Thursday, May 01, 2008


The Limits of Party Activist Consultation

According to Patrick Wintour, said to be close to Labour's inner counsels, local parties will be canvassed on future policy directions following what will probably be something of a disastrous set of local election results. It seems six draft policy documents will be despatched to constituency parties 24 hours after the elections with rights of amendement given to the local cadres. Will this so much good? I doubt it. How many 'Big Conversation' type consultations have there been under both Blair and Brown? And how many have actually happened?

In my experience local activists have few ideas on policy- they rather think such matters should be the responsibility of the experts at the top of the party, buttressed, when in power, by the deep expertise of government departments. Local activists are better at saying 'we don't like this idea' rather than saying 'we think we should be doing A,B or C...' It was different in the old days when members were infused with the spirit of socialist conviction. It was firmly believed that collective ownership- in the UK that meant by the state- would make the economy both fairer and more efficient.
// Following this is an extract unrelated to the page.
Calculated properties

vdW-DF gives NaScO2 in I41/amd an electron effective mass of 0.88 mₑ.
PBE predicts that Sr2ZrTiO6 in Fm-3m has an electron effective mass of 0.62 mₑ.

In (indium) (space group I4_1/amd); DFT (LDA); DOS near E_F (about ±0.2 eV): 0.541 states/eV per atom; ⟨v_F⟩: 12.73 10⁵ m/s
HfWN2 (space group P-6m2), (10-10) biaxial strain, ε = -1%; DFT-PBE; DOS near E_F (about ±0.2 eV): 0.184 states/eV per atom; ⟨v_F⟩: 2.864 10⁵ m/s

Well, experience proved that wrong by some measure and few activists now still retain that socialist soapbox based on Old Labour ideas.

That is not to say activists do not have something useful to contibute. For example, I'd say we in the Labour party favour: avoidance of foreign military excursions unless absolutely necessary and 'doable'; well funded public services which do not involve too much private sector input; steady democratic reform; redistributive fiscal policies in favour of the lower paid; and, perhaps most important, efficient gaffe-free government. As long as these conditions are met, most activists would prefer to leave the detail of policy to the specialists.